The feature request makes total sense, but I think we can't add Unicode positions as a field - it will make UAST files even larger.
So I propose to send the whole source file as a part of UAST. Then we can recalculate Unicode positions and even tokens on demand.
It is also possible to add a parameter to the parse request that the client wants Unicode positions. Normally you don't need both at the same time.
This makes sense. We can extend the parsing protocol with one more option for this. Still, the Position
node will need some flag to signal that it's stored as Unicode position.
As per discussion on Slack (non-public link), this sounds like a "wontfix" for the SDK:
@creachadair: The representation of position is tricky: Even languages that use Unicode internally do not necessarily agree on the distinction between codepoint offset and character. For different normalizations you may well get different offsets, and whether or not the normalization happens implicitly varies.
Byte offset is the only reliable universal baseline, and so the real question IMO is how to get codepoint offsets into the API. Personally, I think it makes sense to put the code for transforming a (bytes, byte-offset) pair into a codepoint-offset, line number, column offset, etc., in a common location. But I do not think it makes sense to plumb a bunch of switches through the APIs for this.
@vmarkovtsev: I wonder if it will help to force a specific normalization form in case Unicode positions are requested - that is, to return a different byte representation which does not have gotchas.
@creachadair: That might help in some cases, but not all: In some cases converting to a particular normal form requires lossy transformations.
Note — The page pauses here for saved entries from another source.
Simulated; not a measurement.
{"formula": "SrCr(PO4)2", "space_group": "P-1", "property": "band gap", "method": {"name": "HSE06, without phonons or spin–orbit coupling", "program": "dft", "known_error": "In our tests on 44 magnetic insulators of 3d metals, HSE06 missed the measured gap, mostly an edge of absorption, by 0.7 eV on average, and was usually too wide."}, "notes": ["The least direct gap is taken within one spin.", "HSE06's band edges were sought on its k-mesh, at points where the ground state's bands lie at or near their edges, and where its own levels pointed to a narrower gap. So a place that symmetry doesn't fix is usually taken from those bands, and is only rough.", "HSE06 can hold up moments and open a false gap in a compound that is really a metal, as many with one d electron or a mixed valence are.", "Coordinates of k are in the reciprocal axes of the conventional cell.", "The remaining notes are on the crystal's structure and ground state.", "r²SCAN+U can choose the wrong magnetic order, or give one to a crystal that really has none."], "caution": "The crystal's structure or ground state is in some doubt; see the notes after the results.", "values": {"band_gap_eV": 1.78, "gap_type": "indirect, but nearly direct", "valence_top_at": "zone-boundary point k = (0, 0.5, −0.5)", "conduction_bottom_at": "Γ", "least_direct_gap_eV": 1.79, "least_direct_gap_at": "near k = (0.03, −0.32, 0.45)", "sizes_of_the_largest_moments_within_atomic_spheres_μB": {"Cr": 1.72}}, "structure": {"cell": {"a": 5.378, "b": 6.86, "c": 9.006, "alpha": 107.98, "beta": 99.97, "gamma": 99.22}, "sites": [["Sr", "2i", 0.2164, 0.248, 0.4608], ["Cr", "2i", 0.1446, 0.8474, 0.0709], ["P", "2i", 0.1116, 0.5397, 0.2575], ["P", "2i", 0.3663, 0.0423, 0.8073], ["O", "2i", 0.0786, 0.3751, 0.0875], ["O", "2i", 0.1018, 0.5272, 0.6684], ["O", "2i", 0.086, 0.756, 0.2333], ["O", "2i", 0.1419, 0.9764, 0.8861], ["O", "2i", 0.2484, 0.0153, 0.6361], ["O", "2i", 0.3732, 0.5622, 0.3607], ["O", "2i", 0.4159, 0.0886, 0.1914], ["O", "2i", 0.4577, 0.7441, 0.0768]], "relaxed_in": "r²SCAN+U (U = 1 eV on Cr)", "starting_structure": "a calculated one from the Alexandria database"}, "ground_state": {"method": "r²SCAN+U", "program": "dft", "energy_above_hull_meV_per_atom": 113, "band_gap_eV": 0.56, "magnetic_order": "ferromagnetic", "kind_of_order_is_decided_in_this_method": false}, "notes_on_the_results": {"notes": ["Both edges belong to the majority spin.", "The remaining notes are on the crystal's structure and ground state.", "Another structure of this formula, one from OQMD in space group C2/m, lies 103 meV per atom below the crystal.", "The magnetic order is undecided, since the lowest states are too close to rank with confidence.", "The gap depends on the order: in r²SCAN+U and on the same k-points, another state, with opposed spins and no net moment, has a gap that is 0.05 eV wider."]}, "run_times": {"this_property": ["HSE06 single point with band energies (24 atoms, 30 k-points, bands at 7 k-points, spin-polarised): 90 s on 16 vCPUs (Intel Xeon)."]}}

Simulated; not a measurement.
{"formula": "MnAg2Au", "space_group": "I4/mmm", "property": "altermagnetism and spin splitting", "method": {"name": "r²SCAN", "program": "dft", "known_error": "Its classing of a given order agreed with a second analysis for all 137 antiferromagnets in our tests, so it is as sure as the calculated order and structure."}, "notes": ["The values leave out spin–orbit coupling.", "The remaining notes are on the crystal's structure and ground state.", "A non-collinear magnetic order, of which none was calculated, may be lower.", "r²SCAN can give a metal moments that are too large, or that the real one lacks, and can choose the wrong order."], "caution": "The crystal's structure or ground state is in some doubt; see the notes after the results.", "values": {"is_altermagnet": false, "largest_spin_moment_within_a_sphere_μB": 4.33}, "structure": {"cell": {"a": 3.995, "c": 8.466}, "sites": [["Mn", "2a", 0, 0, 0], ["Ag", "4d", 0, 0.5, 0.25], ["Au", "2b", 0, 0, 0.5]], "relaxed_in": "r²SCAN", "starting_structure": "a calculated one from the Alexandria database"}, "ground_state": {"method": "r²SCAN", "program": "dft", "energy_above_hull_meV_per_atom": 71, "magnetic_order": "antiferromagnetic"}, "notes_on_the_results": {"notes": ["In the calculated order, spins are opposed in 1/4 of the Mn–Mn pairs at 4.00 Å and in 1/4 at 5.09 Å. The real crystal's pattern can be another.", "It isn't an altermagnet, since a translation takes one spin's atoms to the other's, which makes the two spins' bands the same at every k-point. None of the orders that were searched is one.", "The remaining notes are on the crystal's structure and ground state.", "In its magnetic order, a distortion strains the crystal by up to 0.2%, which is averaged out in the structure that is given."]}}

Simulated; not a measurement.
{"formula": "SrPd2Al3", "space_group": "P6/mmm", "property": "electric field gradients and quadrupole couplings", "method": {"name": "r²SCAN", "program": "our DFT code", "known_error": "In our tests on 74 crystals, 83 quadrupole couplings of various elements lay typically 10% from the measured ones, and within 25% four times in five, though small ones can be far off."}, "notes": ["The gradients are for atoms at rest. Vzz is the tensor's principal value of largest size. A coupling is the size of eQVzz/h, for the isotope's tabulated quadrupole moment Q (Stone, IAEA, INDC(NDS)-0833, 2021). A site's number counts its element's sites in the structure's order.", "The gradient at Pd is what is left of large parts that cancel. In our repeats of gradients over 0.3 × 10²¹ V/m² that passed our other checks, our DFT code's and VASP's sizes differed by over a quarter at 3 of 36 sites of Pd and 12 of 55 of Pt."], "caution": "Some of these results are doubtful; see the notes after them.", "values": {"sites": {"Sr1": {"Vzz_1e21_V_per_m2": 10.3, "asymmetry": 0.0, "isotope": "87Sr", "quadrupole_coupling_size_MHz": 76.3, "highest_NQR_line_MHz": 12.7}, "Sr2": {"Vzz_1e21_V_per_m2": -1.47, "asymmetry": 0.0, "isotope": "87Sr", "quadrupole_coupling_size_MHz": 10.9, "highest_NQR_line_MHz": 1.81}, "Pd": {"Vzz_1e21_V_per_m2": 5.79, "asymmetry": 0.62, "isotope": "105Pd", "quadrupole_coupling_size_MHz": 92.4, "highest_NQR_line_MHz": 26.0}, "Al1": {"Vzz_1e21_V_per_m2": 1.28, "asymmetry": 0.26, "Vzz_axis": "along c", "isotope": "27Al", "quadrupole_coupling_size_MHz": 4.55, "highest_NQR_line_MHz": 1.35}, "Al2": {"Vzz_1e21_V_per_m2": 2.45, "asymmetry": 0.73, "Vzz_axis": "at right angles to c", "isotope": "27Al", "quadrupole_coupling_size_MHz": 8.68, "highest_NQR_line_MHz": 2.4}}}, "structure": {"cell": {"a": 9.581, "c": 4.25}, "sites": [["Sr", "1a", 0, 0, 0], ["Sr", "2d", "1/3", "2/3", 0.5], ["Pd", "6l", 0.1833, 0.3666, 0], ["Al", "3f", 0.5, 0, 0], ["Al", "6k", 0.3033, 0, 0.5]], "relaxed_in": "r²SCAN", "starting_structure": "a guess, made by putting other elements into another crystal's structure, and relaxing or resizing it with learned potentials"}, "ground_state": {"method": "r²SCAN", "program": "our DFT code", "energy_above_hull_meV_per_atom": 3, "magnetic_order": "none"}, "notes_on_the_results": {"notes": ["By Löwdin's projections, Al1's p orbital along the axis of Vzz holds 0.70 electrons, and the two across it 0.80 each on average; Al2's p orbital along the axis of Vzz holds 0.68 electrons, and the two across it 0.78 each on average. These counts move charge from anions to cations, so they compare only between sites with like neighbours, and to about 0.03 electron. In our tests an imbalance of under 0.2 electron followed the gradient poorly.", "At Sr1, Sr2 and Pd, a coarser mesh of k-points may change the gradient by up to a quarter, or by 0.04 × 10²¹ V/m² where it is small."]}, "run_times": {"this_property": ["Our DFT code, r²SCAN single point with electric field gradients (18 atoms, 735 k-points): 13 s on 16 vCPUs (AMD EPYC).", "Our DFT code, r²SCAN single point with electric field gradients (18 atoms, 324 k-points): 29 s on 4 vCPUs (AMD EPYC).", "Our DFT code, r²SCAN single point (18 atoms, 324 k-points): 43 s on 4 vCPUs (AMD EPYC).", "Together these used 8.3 vCPU-minutes."]}}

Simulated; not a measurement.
{"formula": "Ni7Ir", "space_group": "Fm-3m", "property": "vacancy", "of": {"defect": "Ni vacancy", "site": ["Ni", "4a", 0, 0, 0], "charge": 0}, "method": {"name": "r²SCAN supercell, relaxed in a fixed cell", "program": "dft", "known_error": "In 25 pure metals the vacancy's energy was 0.3 eV from the measured one on average and up to 1.1 eV off; no alloy or metallic compound was checked, and of magnetic compounds only two oxides, whose O vacancies were 0.3 and 0.9 eV too high."}, "notes": ["It is in a ferromagnetic supercell of 64 atoms that repeats every 10.0 Å.", "An element's sites are numbered in the order in which the structure lists them.", "The values leave out spin–orbit coupling.", "The remaining notes are on the crystal's structure and ground state.", "r²SCAN can give a metal moments that are too large, or that the real one lacks, and can choose the wrong order."], "caution": "Some of these results are doubtful; see the notes after them.", "values": {"formation_energy_with_its_atom_put_in_its_element_eV": 1.22, "the_same_with_no_atom_moved_eV": 1.25, "element_as": "ferromagnetic fcc Ni (space group Fm-3m)", "change_of_net_moment_muB": -0.9}, "structure": {"cell": {"a": 7.093}, "sites": [["Ni", "4a", 0, 0, 0], ["Ni", "24d", 0, 0.25, 0.25], ["Ir", "4b", 0.5, 0.5, 0.5]], "relaxed_in": "r²SCAN", "starting_structure": "a calculated one from the Alexandria database"}, "ground_state": {"method": "r²SCAN", "program": "dft", "energy_above_hull_meV_per_atom": 16, "magnetic_order": "ferromagnetic"}, "notes_on_the_results": {"notes": ["Of the sites that DFT relaxed, the cheapest is Ni1.", "Relaxing moves the nearest atoms: 12 Ni by 0.02 Å inwards.", "A learned potential (PET-OMat) gave DFT its first guesses, and found no other low minimum by pushing the atoms around this vacancy. Also relaxed: Ni2, 0.35 eV higher (its largest move is Ni's 0.05 Å). That comparison is only on the relaxation's coarser k-points.", "The crystal lies above a mixture that has elemental Ni, so Ni's chemical potential in it may be above the element's, which would raise the energy by as much."]}, "run_times": {"this_property": ["The learned potential PET-OMat, relaxations of a supercell with a vacancy (63 atoms, 2 defect positions): 19 s on 16 vCPUs (AMD EPYC).", "r²SCAN relaxation in a fixed cell, 3 runs (3×3×3 k-mesh, spin-polarised, 4 steps): from 35 s (64 atoms) to 80 s (63 atoms) on 16 vCPUs (AMD EPYC), summing to 2.6 min.", "r²SCAN single point, 2 runs (8 atoms, spin-polarised): 8 s (6×6×6 k-mesh) and 17 s (12×12×12 k-mesh) on 4 vCPUs (AMD EPYC).", "r²SCAN single point, 3 runs (63 atoms, spin-polarised): from 30 s (3×3×3 k-mesh) to 3.4 min (6×6×6 k-mesh) on 16 vCPUs (AMD EPYC), summing to 5.0 min.", "Together these used 2.1 vCPU-hours.", "Its runs, timed or not, include those on the perfect crystal, but not any shared ones behind its element's energy."]}}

If you only need to go "forward" (e.g., read the file and answer questions about it) that may be OK. But if you want to apply suggestions or fixes to a file, the positions may no longer match after transformation.
Worse: After normalization the byte-for-byte encoding may change length, which means even the byte offsets get moved.
So: Yes, it's possible to force a specific encoding, lossily, but it's only safe in one direction.
And yes: Unicode is a mess.
@dennwc Shall we move this request to the Python client then? As I wrote, somebody has to calculate the positions due to the "business logic" requirements, and I am not happy that this is currently the ML team's responsibility.
I mean, we can say that this is wontfix for clever and legitimate technical reasons (which happen in 0.01% of all the cases though), but then something will break on our side, and the product will be broken, too. cc @smola
@vmarkovtsev I only meant the SDK. This should probably be in clients or libuast
.
BTW I am perfectly fine if the positions calculator sometimes responds that it cannot infer Unicode positions reliably (because of crazy normalization, etc.) and returns nil
. We could simply skip such complex files at roughly no practical loss.
The problem is only that we can't provide those positions in the UAST, but we can always calculate them separately. This way the user won't be able to change positions directly and we won't hit cases mentioned by @creachadair.
@dennwc @creachadair how do you think, what would be the best place to move this issue? I would suggest python-client first and then, if it proves to be required, implement the decided logic in libuast for other clients to benefit. WDYT?
@dennwc @creachadair how do you think, what would be the best place to move this issue? I would suggest python-client first and then, if it proves to be required, implement the decided logic in libuast for other clients to benefit. WDYT?
That seems like a reasonable approach. As long as we're careful not to make the API too specific to Python, we should be able to shift it into the shared library later.
This will be done in libuast
for Python, so it makes sense to move the issue there. Doing it now.
Not sure why, but I don't have permissions to move it to libuast
specifically. Can move to other repositories, though.
@creachadair Can you please check that permissions on SDK, libuast, bblfshd, clients and drivers are the same? Thanks!
@creachadair Can you please check that permissions on SDK, libuast, bblfshd, clients and drivers are the same? Thanks!
Done. It turns out libuast
had Maintainers set to "Write" instead of "Admin". I have now fixed it, and they all three have "Admin" for that group.
As we have recently found out, the positions of UAST nodes must be measured in bytes, not in runes. However, we require working with strings, so we had to build the conversion ourselves. This code is not straightforward. Besides, all kinds of crazy things may happen, e.g. the line number can change.
I suggest adding the function to recalculate positions to Babelfish, either as an API extension or to the clients. It is not cool to calculate them by hand, and they are different from IDE (expected) positions anyway.